The entrepreneur found not being at his store challenging given that he started off running the grocery alone.
Eventually, he opened branches at Village Market, Garden City and the latest at The Hub in Karen.
“We have been fortunate to expand organically. The growth has been carefully calculated to ensure that each store is operating at its optimum,” he says.
“It is better to have five good stores than many which are not successful.” Grocery shopping in most experiences is marked by produce laid on mats with the combination of smells from fresh to the not so fresh.
Usually, sellers work under the sun hoping to dispose the produce before it wilts away.
This was a scenario that Mr Jandu aimed to do away with.

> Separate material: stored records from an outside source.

Simulation summary

half-Heusler LuNiBi, p-type carriers by r²SCAN+SOC (remark: The undoped crystal's own electrons and holes change the coefficient by 10 μV/K or more up to 10¹⁹ per cm³ at 300 K, up to 10²⁰ at 600 K and up to 10²⁰ at 900 K, and the second set's often at heavier doping and lower temperature too. Those values, of which some even have their sign reversed, hang on the gap, and on giving electrons and holes the same relaxation time. HSE06 gives these bands a gap of 0.09 eV) -> largest ratio of power factor to scattering time at room temperature 5.7 ×10¹⁰ W/(m K² s), largest ratio of power factor to scattering time at 600 K 16 ×10¹⁰ W/(m K² s), largest ratio of power factor to scattering time at 900 K 27 ×10¹⁰ W/(m K² s)
orthorhombic CuInSeS (I212121, No. 24), p-type carriers by r²SCAN+SOC (remark: The undoped crystal's own electrons and holes change the coefficient by 10 μV/K or more up to 10¹⁸ per cm³ at 300 K, up to 10¹⁹ at 600 K and up to 10²⁰ at 900 K, and the second set's often at heavier doping and lower temperature too. Those values, of which some even have their sign reversed, hang on the gap, and on giving electrons and holes the same relaxation time. r2SCAN usually makes a gap too narrow. HSE06 gives these bands a gap of 0.97 eV) -> largest ratio of power factor to scattering time at room temperature 16 ×10¹⁰ W/(m K² s), largest ratio of power factor to scattering time at 600 K 42 ×10¹⁰ W/(m K² s), largest ratio of power factor to scattering time at 900 K 61 ×10¹⁰ W/(m K² s)
triclinic ordered Ge0.1875Si0.8125 (P1, No. 1), n-type conduction by HSE06+SOC -> largest ratio of power factor to scattering time at room temperature 16 ×10¹⁰ W/(m K² s), largest ratio of power factor to scattering time at 600 K 37 ×10¹⁰ W/(m K² s), largest ratio of power factor to scattering time at 900 K 63 ×10¹⁰ W/(m K² s)
orthorhombic AuAlTe2 (Pccm, No. 49), n-type conduction by HSE06+SOC -> largest ratio of power factor to scattering time at room temperature 2.4 ×10¹⁰ W/(m K² s), largest ratio of power factor to scattering time at 600 K 6.7 ×10¹⁰ W/(m K² s), largest ratio of power factor to scattering time at 900 K 14 ×10¹⁰ W/(m K² s)
trigonal Bi4As2S3 (P-3m1, No. 164), p-type carriers by r²SCAN+SOC (remark: The undoped crystal's own electrons and holes change the coefficient by 10 μV/K or more up to 10¹⁹ per cm³ at 300 K, up to 10²⁰ at 600 K and up to 10²⁰ at 900 K, and the second set's often at heavier doping and lower temperature too. Those values hang on the gap, and on giving electrons and holes the same relaxation time. r2SCAN usually makes a gap too narrow. HSE06 gives these bands a gap of 0.10 eV) -> peak relaxation-time-normalized power factor at room temperature with S at least 100 μV K⁻¹ in absolute value 17 ×10¹⁰ W/(m K² s)
rhombohedral As2Se3 (arsenic triselenide) (R-3m, No. 166), n-type conduction by HSE06+SOC -> peak relaxation-time-normalized power factor at room temperature with S at least 100 μV K⁻¹ in absolute value 9.7 ×10¹⁰ W/(m K² s), peak relaxation-time-normalized power factor at 600 K with S at least 100 μV K⁻¹ in absolute value 29 ×10¹⁰ W/(m K² s)
Y3ScO6 (R-3), holes by HSE06+SOC (remark: The holes are so heavy that they may hop rather than move in bands, which the calculation assumes) -> largest ratio of power factor to scattering time at room temperature 13 ×10¹⁰ W/(m K² s), largest ratio of power factor to scattering time at 600 K 16 ×10¹⁰ W/(m K² s), largest ratio of power factor to scattering time at 900 K 16 ×10¹⁰ W/(m K² s)
In2AsP (P-4m2), holes by HSE06+SOC -> largest ratio of power factor to scattering time at room temperature 8.8 ×10¹⁰ W/(m K² s), largest ratio of power factor to scattering time at 600 K 31 ×10¹⁰ W/(m K² s), largest ratio of power factor to scattering time at 900 K 61 ×10¹⁰ W/(m K² s)
triclinic LaNbO3(TeO3) (P-1, No. 2), n-type conduction by HSE06+SOC (remark: The electrons are so heavy that they may hop rather than move in bands, which the calculation assumes) -> largest ratio of power factor to scattering time at room temperature 6.6 ×10¹⁰ W/(m K² s), largest ratio of power factor to scattering time at 600 K 6.9 ×10¹⁰ W/(m K² s), largest ratio of power factor to scattering time at 900 K 7.4 ×10¹⁰ W/(m K² s)
CsS3 (P-1), electrons by r²SCAN+SOC -> largest ratio of power factor to scattering time at room temperature 4.6 ×10¹⁰ W/(m K² s), largest ratio of power factor to scattering time at 600 K 7.4 ×10¹⁰ W/(m K² s), largest ratio of power factor to scattering time at 900 K 11 ×10¹⁰ W/(m K² s)
MoAl3 (C2/m), holes by r²SCAN+SOC (remark: The undoped crystal's own electrons and holes change the coefficient by 10 μV/K or more up to 10²⁰ per cm³ at 300 K, up to 10²¹ at 600 K and up to 10²¹ at 900 K, and the second set's often at heavier doping and lower temperature too. Those values, of which some even have their sign reversed, hang on the overlap, and on giving electrons and holes the same relaxation time. HSE06 gives these bands a gap of 0.09 eV) -> largest ratio of power factor to scattering time at room temperature 6.2 ×10¹⁰ W/(m K² s), largest ratio of power factor to scattering time at 600 K 7.8 ×10¹⁰ W/(m K² s), largest ratio of power factor to scattering time at 900 K 6.1 ×10¹⁰ W/(m K² s)
rhombohedral Hf2Ru3Sb2 (R3m, No. 160), n-type conduction by r²SCAN+SOC (remark: The undoped crystal's own electrons and holes change the coefficient by 10 μV/K or more up to 10¹⁹ per cm³ at 600 K and up to 10²⁰ at 900 K, and the second set's often at heavier doping and lower temperature too. Those values, of which some even have their sign reversed, hang on the gap, and on giving electrons and holes the same relaxation time. HSE06 gives these bands a gap of 1.05 eV) -> largest ratio of power factor to scattering time at room temperature 39 ×10¹⁰ W/(m K² s), largest ratio of power factor to scattering time at 600 K 50 ×10¹⁰ W/(m K² s), largest ratio of power factor to scattering time at 900 K 51 ×10¹⁰ W/(m K² s)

He instead wanted to make grocery shopping personalised and comfortable, complete with a personalised shopper in store.
Sourced Locally
The stores have also incorporated a cheese deli, salad and juice bar as well as a bakery and mini coffee shop known as Tiramisu, a sister company to Zucchini.
“It is a feel good thing. People want to be healthy and fit and we saw the need and added value to shopping for our customers,” he says.
The stores sell 400 tonnes of fresh produce per month.
“We move about one tonne of tomatoes in a day and 10 tonnes of watermelon in a week,” explains Mr Jandu.
Tomatoes, potatoes, onions, carrot and greens (sukuma wiki, spinach, and cabbage) are the fastest moving products and are always in demand all year long.
According to Mr Jandu, 90 per cent of the produce is sourced locally including blue berries, which he opts to sell to the local market rather than export. “Demand is available locally,” he says.